Step 4 — Collect like terms.

x-terms: 6x − x = 5x Constants: −2 − 4 + 3 = −3

Reason: same as last lesson — group like terms, then add coefficients (keep variable).

Step 5 — Check with a number.

Let x = 1: original = 2(3 − 1) − (1 + 4) + 3 = 4 − 5 + 3 = 2.

My answer: 5(1) − 3 = 2 ✓

Answer: 5x − 3.

Stuck? Revisit lesson § "The Subtraction Rule" — minus in front of bracket = flip ALL signs inside.

2. We do — fill in the missing steps

Fill in each blank. 4 marks

Problem.
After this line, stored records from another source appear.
DFT results

[hybrid DFT (HSE06)] TeSe3O (P1): volume per atom = 29 Å³ per atom
[PBEsol+U] ordered Cs0.25Rb0.25Na0.5Br0.25Cl0.75 (Cm): CBM effective mass = 0.41 mₑ
[optB88-vdW] ordered PbS0.5Se0.5 (R-3m): calculated Eg = 0.6 eV [observed: PbS0.5Se0.5 (alloy, Fm-3m): band gap 0.33 eV (300 K)]
[DFT (r2SCAN)] ordered Ta0.5Nb2.5Co (I4/mmm): electronic density of states near the Fermi level (within about 0.2 eV) = 1.043 states/eV per atom, G_VRH = 42.06 GPa, VRH Young's modulus = 117.8 GPa, c11 = 271.8 GPa, c12 = 197.1 GPa, c13 = 140.4 GPa
[hybrid DFT (HSE06)] Hf2PdTe3Se3 (R3) (remark: doubtful: it includes the strain energy of another functional's geometry): E_form = -0.9 eV atom⁻¹
[WC] NbSn (P213): volume per atom = 20 Å³ per atom
[PET-OMAD-S (machine-learned potential)] Ca3CdRu2Zn6 (R3m): volume per atom = 17 Å³ per atom
[WC] Al2In2NP3 (Cm) (remark: doubtful: it includes the strain energy of another functional's geometry): excess enthalpy over a mechanical mixture of Cm In4NP3 and Cm Al4NP3 = 46.68 meV per atom
[DFT-PBEsol] BaCdSe2 (P63/mmc) (remark: doubtful): ε(0) = 20
[rSCAN] rhombohedral BiAlO3 (R3c): volume per atom = 11 Å³ per atom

Simplify (5x + 3) − (2x − 1).

Step 1 — Remove the first bracket (preceded by +, so signs unchanged):

(5x + 3) → ______ + ______

Step 2 — Remove the second bracket (preceded by −, so flip ALL signs inside):

−(2x − 1) → ______ + ______

Step 3 — Rewrite the full expression:

______ + ______ + ______ + ______

Step 4 — Collect like terms:

x-terms: ______ constants: ______ Final answer: ______

Stuck? The "−1" inside the second bracket becomes +1 when the bracket is removed. Two negatives make a positive.
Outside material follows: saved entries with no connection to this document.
{"formula": "AlHFCl⁺ → Cl⁺ + AlHF in the gas phase", "xc": "ωB97M-V//ωB97X-D3(BJ)", "remark": "not checked against measurements", "dissociation energy at 0 K [eV]": 6.67}
{"formula": "T-phase (P42/nmc) ZrO2 (101) film with 5 layers of metal ions and vacuum on both sides", "case": "indexed on a 3.6 × 3.6 × 5.2 Å cell, 1×2 cell, bare", "xc": "r2SCAN+rVV10", "remark": "this method missed its lab check", "change from the bulk in the spacing between cation layers 1 and 2 (counted from the surface, mean of both faces) [%]": -1.4, "change from the bulk in the spacing between cation layers 2 and 3 (counted from the surface, mean of both faces) [%]": -0.1}
{"formula": "AlN (aluminium nitride)", "sg": "P6_3mc", "case": "periodically ordered alloy containing 1 Y_Al per 2 Al lattice sites, wurtzite structure, neutral AlYN2 cell of symmetry P3m1, Y fills whole (0001) planes, in shear on (10-10) along [-12-10], other stresses relaxed", "xc": "r²SCAN", "volume change (at 15.7% shear strain) [%]": -0.3, "volume change (at 17.5% shear strain) [%]": -0.3, "volume change (at 21% shear strain) [%]": 0.4}
{"formula": "zinc-blende boron monophosphide", "sg": "F-43m", "case": "C_i, charge +1, 1 unpaired electron, no free-carrier scattering, 1e20 defects/cm³, 300 K, relaxation-time approximation", "xc": "HSE06 (partly with r2SCAN force constants) + T-matrix and Boltzmann transport", "remark": "the same calculation in r2SCAN missed its lab check on dopants that give free carriers; leaves out scattering by the defect's spin or reorientation; from a small supercell, whose images affect the defect strongly", "phonon frequency (below which 50% of the heat is carried) [THz]": 3.2, "phonon mean free path (below which 50% of the heat is carried) [nm]": 840}
{"formula": "ZnS (wurtzite, P6_3mc)", "case": "stress-free", "xc": "r2SCAN+rVV10", "remark": "not checked against measurements", "static permittivity perpendicular to c (at fixed strain)": 8.15, "static permittivity along c (at fixed strain)": 8.63, "optical permittivity perpendicular to c": 5.39, "optical permittivity along c": 5.51}
{"formula": "shorted metal-ferroelectric-metal structure of Pca2_1 Hf0.5Zr0.5O2(001) with Ti-terminated TiN(111) as top and bottom electrodes", "case": "8 cation planes thick, ordered alloy, rock-salt TiN strained to fit the film, abrupt single-domain model, polarization counted from cubic fluorite, with 1/6 O removed for each outermost cation at its top interface, polarized away from the top interface", "xc": "spin-polarized r2SCAN+rVV10 on geometries relaxed without spin", "remark": "the same calculation in HSE06 missed its lab check; the film became distorted at an interface", "electron barrier (interface that the polarization points away from) [eV]": 0.77, "electron barrier (interface that the polarization points toward) [eV]": 0.50, "hole barrier (interface that the polarization points away from) [eV]": 3.81, "hole barrier (interface that the polarization points toward) [eV]": 4.07}
{"formula": "O vacancy near the interface of nitrided SiO2 on Si(001)", "case": "0.2 Å into the amorphous SiO2 from interface 1, total charge 0, reaction: Si-Si + H2 → Si-H + H-Si", "xc": "r2SCAN+rVV10", "remark": "one path at one site in one model; an end point may not be fully relaxed; not checked against measurements", "energy of the initial state relative to the neutral site alone and H2 in the gas [eV]": 0.52, "energy of the transition state relative to the neutral site alone and H2 in the gas [eV]": 1.98, "energy of the final state relative to the neutral site alone and H2 in the gas [eV]": 0.21}
{"formula": "clean Si(100)-p(2×2) with buckled dimers", "case": "GeH4 adsorbed, 1.18 nm² cell, gas at 10 Pa", "xc": "transition-state theory on r2SCAN+rVV10", "log10 of the equilibrium fractional coverage by the intact molecule, ignoring reactions (250 °C)": -6.6}
{"formula": "dissociation of adsorbed HCO into adsorbed CO and H on Mo/N-terminated β-Mo2N(001)", "xc": "optB88-vdW//rev-vdW-DF2", "remark": "the same calculation in rev-vdW-DF2 missed its lab check", "activation barrier from the adsorbed reactant [eV]": 0.41}
{"formula": "subsurface interstitial H under the ferromagnetic Ni(111) surface", "case": "2.1 H atoms/nm², most stable site up to 2.15 Å deep", "xc": "rev-vdW-DF2", "height of H above the clean surface's top atoms [Å]": -0.86, "distance from H to the nearest Ni [Å]": 1.73, "Bader charge of H [e]": -0.17, "change in the slab's magnetic moment [μB]": -0.7}
{"formula": "adsorbed layer of H atoms on Al/Ru-terminated RuAl(110)", "case": "1.01 nm² cell", "xc": "optB88-vdW//rev-vdW-DF2", "remark": "not checked against measurements", "mean formation energy per adsorbate (15.8 per nm², against H2(g)) [eV]": -0.49, "mean formation energy per adsorbate (17.8 per nm², against H2(g)) [eV]": -0.45, "mean formation energy per adsorbate (21.7 per nm², against H2(g)) [eV]": -0.40, "mean formation energy per adsorbate (23.7 per nm², against H2(g)) [eV]": -0.37}
{"formula": "rupture of the silicon–silicon bond in a Si(SiH3)2(OH)-SiH3 cluster representing silicon by two molecules of HF in aqueous medium", "case": "3 further explicit waters, etchant at 1 mol/L, its parts already together, associative path", "xc": "LC-ωPBE-D3(BJ)/SMD//B3LYP-D4", "remark": "this method missed its lab check", "Gibbs energy of the reactant complex relative to the separated reactants (25 °C) [kJ/mol]": 34.0, "Gibbs energy of the first transition state relative to the separated reactants (Si-F forms and 3 H transfers, 25 °C) [kJ/mol]": 73.7, "Gibbs energy of the first intermediate relative to the separated reactants (adduct, 25 °C) [kJ/mol]": 72.1, "Gibbs energy of the second transition state relative to the separated reactants (Si-Si breaks, 25 °C) [kJ/mol]": 122.0, "Gibbs energy of the second intermediate relative to the separated reactants (with the bond broken and a new group on the center, 25 °C) [kJ/mol]": 110.2, "Gibbs energy of the product complex relative to the separated reactants (25 °C) [kJ/mol]": -70.9}
{"formula": "gaseous CrO2Br2", "case": "name: dibromodioxochromium", "xc": "ωB97M-V//ωB97X-D3(BJ)", "Br 4p share of the orbital emptied by vertical ionization [%]": 95, "O 2p share of the orbital emptied by vertical ionization [%]": 4, "root-mean-square radius of the orbital emptied by vertical ionization [Å]": 2.2}
{"formula": "clean (111) surface of copper", "case": "reaction Hf(OiPr)4 → C12H27HfO4* + H* (by C-H scission; Hf(OiPr)4 = tetraisopropoxohafnium), 1.48 nm² cell, gas at 10 Pa", "xc": "transition-state theory on r2SCAN+rVV10", "remark": "this method missed its lab check on sticking probabilities; with estimated vibrations", "Arrhenius activation energy of the reaction from the adsorbed state (250 °C) [eV]": 0.90, "log10 of the prefactor of the reaction from the adsorbed state in s⁻¹ (250 °C)": 11.8, "log10 of the rate constant of the reaction from the adsorbed state in s⁻¹ (250 °C)": 3.1, "log10 of the reverse rate constant in s⁻¹ (250 °C)": 8.9, "log10 of the reaction probability per collision (250 °C)": 0.0}
{"formula": "amorphous InGaZnO4 of low density (5.53 g/cm³)", "case": "O atom (bonded to 1 In, 1 Ga and 1 Zn; 3.60 Å from the defect) at an O vacancy holding two H (charge +2; as one H on metal and a hydroxyl; the missing O was bonded to 1 Ga and 2 Zn; nearest metals Ga at 2.1 Å, Zn at 2.2 Å, Zn at 2.5 Å, Zn at 3.3 Å and Ga at 3.9 Å)", "xc": "HSE06 on r2SCAN geometries", "remark": "such values missed their lab check; a learned potential made the glass", "quadrupole coupling C_Q of ¹⁷O [MHz]": 5.81}
{"formula": "host-network oxygen near the interface of a-InGaZnO4 covered by a-Al2O3", "case": "2.0 Å into the amorphous Al2O3 from interface 2, total charge +1, reaction: O-H → H on another O, sought towards the channel's middle", "xc": "HSE06 + transition-state theory with a kT/h prefactor", "remark": "one path at one site in one model; not checked against measurements", "log10 of the zero-point-corrected forward rate per second (at 125 °C)": 9.8, "log10 of the zero-point-corrected forward rate per second (at 400 °C)": 11.3}
{"formula": "gaseous Ti(OMe)2", "case": "name: dimethoxotitanium", "xc": "B2GP-PLYP-D3(BJ)//ωB97X-D3(BJ)", "remark": "not checked against measurements", "vertical ionization energy [eV]": 6.50, "adiabatic ionization energy [eV]": 6.34}
{"formula": "reaction MoO(OH)Br2* + H* → MoOBr2* + H2O* on Si-terminated tetragonal MoSi2(112)", "xc": "harmonic transition-state theory on optB88-vdW//rev-vdW-DF2", "remark": "the same calculation in rev-vdW-DF2 missed its lab check on barriers; the surface itself rearranges; only an estimate, as no saddle converged; further bonds break past the saddle", "log10 of the forward rate constant in s⁻¹ (200 °C, per site at unit coverages)": 3.6, "log10 of the forward rate constant in s⁻¹ (300 °C, per site at unit coverages)": 5.4, "log10 of the forward rate constant in s⁻¹ (400 °C, per site at unit coverages)": 6.6, "log10 of the backward rate constant in s⁻¹ (300 °C, per site at unit coverages)": 12.2}
{"formula": "Sr-substituted m-phase HfO2 (P21/c) with a Sr cation fraction of 3.12% and a compensating O-vacancy fraction of 1.56%", "case": "clamped to the polar phase's (001) plane at +3% biaxial strain, in its own lowest orientation, one quasi-random Hf31SrO63 cell", "xc": "HSE06 on r2SCAN+rVV10 geometries", "remark": "not checked against measurements", "highest filled level relative to the polar Pca21 film's (aligned at the anions) [eV]": -0.06, "lowest empty level relative to the polar Pca21 film's (aligned at the anions) [eV]": 0.31}
{"formula": "bare, unpassivated (-111) surface of the monoclinic polymorph of HfO2", "case": "N atom (bonded to 2 C and Hf, and to Hf of the surface; N-C 1.46 to 1.48 Å, N-Hf 2.34 Å, N-surface Hf 2.38 Å) of intact adsorbed HfCp(NMe2)3, coverage 0.76 per nm²", "xc": "HSE06 ΔSCF on r2SCAN+rVV10 geometries", "remark": "not checked against measurements", "core-level N 1s binding-energy shift (relative to N bonded to 2 C and Hf in gaseous HfCp(NMe2)3) [eV]": 0.63}
{"formula": "gas-phase dissociation SnH3(NHtBu)⁻ → SnH3 + NHtBu⁻", "xc": "ωB97M-V//ωB97X-D3(BJ)", "remark": "not checked against measurements; the ion is at best metastable", "dissociation energy at 0 K [eV]": 1.84}
{"formula": "diamond-cubic Ge", "sg": "Fd-3m", "case": "Si on Ge's site next to interstitial H, at the measured lattice, charge -1, C3v symmetry, local vibrational mode: the 2nd highest of 3, a bend or wag of H across its bond to Si, 2-fold degenerate", "xc": "r²SCAN", "remark": "the cell may be too small", "share of the mode's kinetic energy (on the defect's H)": 0.98}
{"formula": "adlayer of RuCp on Ru(10-15)", "case": "1.69 nm² cell", "xc": "rev-vdW-DF2", "work function (2.4 per nm²) [eV]": 3.87, "mean Bader charge per adsorbate (2.4 per nm²) [e]": 0.00, "work function (3.0 per nm²) [eV]": 3.67, "mean Bader charge per adsorbate (3.0 per nm²) [e]": -0.05, "work function (3.5 per nm²) [eV]": 3.68, "mean Bader charge per adsorbate (3.5 per nm²) [e]": -0.10}
{"formula": "antipolar Pbca phase of Hf0.5Zr0.5O2 with Ga substituted on 6.25% of the cation sites and 1.56% of the O sites vacant for charge compensation", "case": "clamped to the polar phase's (111) plane at +1% biaxial strain, in its own lowest orientation, one quasi-random Hf15Zr15Ga2O63 cell", "xc": "HSE06 on r2SCAN+rVV10 geometries", "remark": "not checked against measurements", "energy relative to the polar Pca21 film [meV per formula unit]": 6.5}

3. You do — independent practice

Show working under each. Watch the signs when subtracting a bracket!

Foundation — single step

3.1 Simplify (x + 5) + (x + 2). 1 mark

3.2 Expand: 2(x + 4). 1 mark

3.3 Expand: 3(2a − 5). 1 mark

3.4 Remove the bracket and collect: −(3y − 7). 1 mark

Standard — combine two ideas

3.5 Simplify (4a + 2) + (3a + 5). 2 marks

3.6 Simplify (6x + 4) − (2x + 1). 2 marks

Extension — push your thinking

3.7 Simplify (5x + 3) − (2x − 1). (Watch the double subtraction!) 3 marks

3.8 Simplify 3(x + 2) + 2(x − 1). 2 marks

Stuck on 3.8? Distribute each bracket FIRST. 3(x + 2) = 3x + 6. 2(x − 1) = 2x − 2. Then add.
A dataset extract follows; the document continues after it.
compound	theory	remark	density ρ [g/cm^3]
non-crystalline LaAlBaOxNy (La:Al:Ba = 61:29:10, O:N = 69:31)	r2SCAN+rVV10	a learned potential made the glass	5.56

How did this worksheet feel?

Got it Partly Lost

What I'll revisit before next class:

Answers — Do not peek before attempting

Section 2 — We do ((5x + 3) − (2x − 1))

Step 1: 5x + 3.
Step 2: −(2x − 1) → −2x + 1 (flip every sign).
Step 3: 5x + 3 − 2x + 1.
Step 4: x-terms: 5x − 2x = 3x. Constants: 3 + 1 = 4. Final answer: 3x + 4.

3.1 — (x + 5) + (x + 2)

= x + 5 + x + 2 = 2x + 7.

3.2 — 2(x + 4)

= 2(x) + 2(4) = 2x + 8.

3.3 — 3(2a − 5)

= 3(2a) + 3(−5) = 6a − 15.

3.4 — −(3y − 7)

= −3y + 7 (flip both signs). Answer: −3y + 7 (or 7 − 3y).

3.5 — (4a + 2) + (3a + 5)

= 4a + 2 + 3a + 5 = 7a + 7.

3.6 — (6x + 4) − (2x + 1)

Drop first bracket: 6x + 4. Flip second: −2x − 1. Together: 6x + 4 − 2x − 1 = 4x + 3.

3.7 — (5x + 3) − (2x − 1)

Drop first: 5x + 3. Flip second: −2x + 1 (the −1 becomes +1). Together: 5x + 3 − 2x + 1 = 3x + 4. (Watch — the double negative becomes positive.)

3.8 — 3(x + 2) + 2(x − 1)

Distribute: 3(x + 2) = 3x + 6. 2(x − 1) = 2x − 2. Add: 3x + 6 + 2x − 2 = 5x + 4.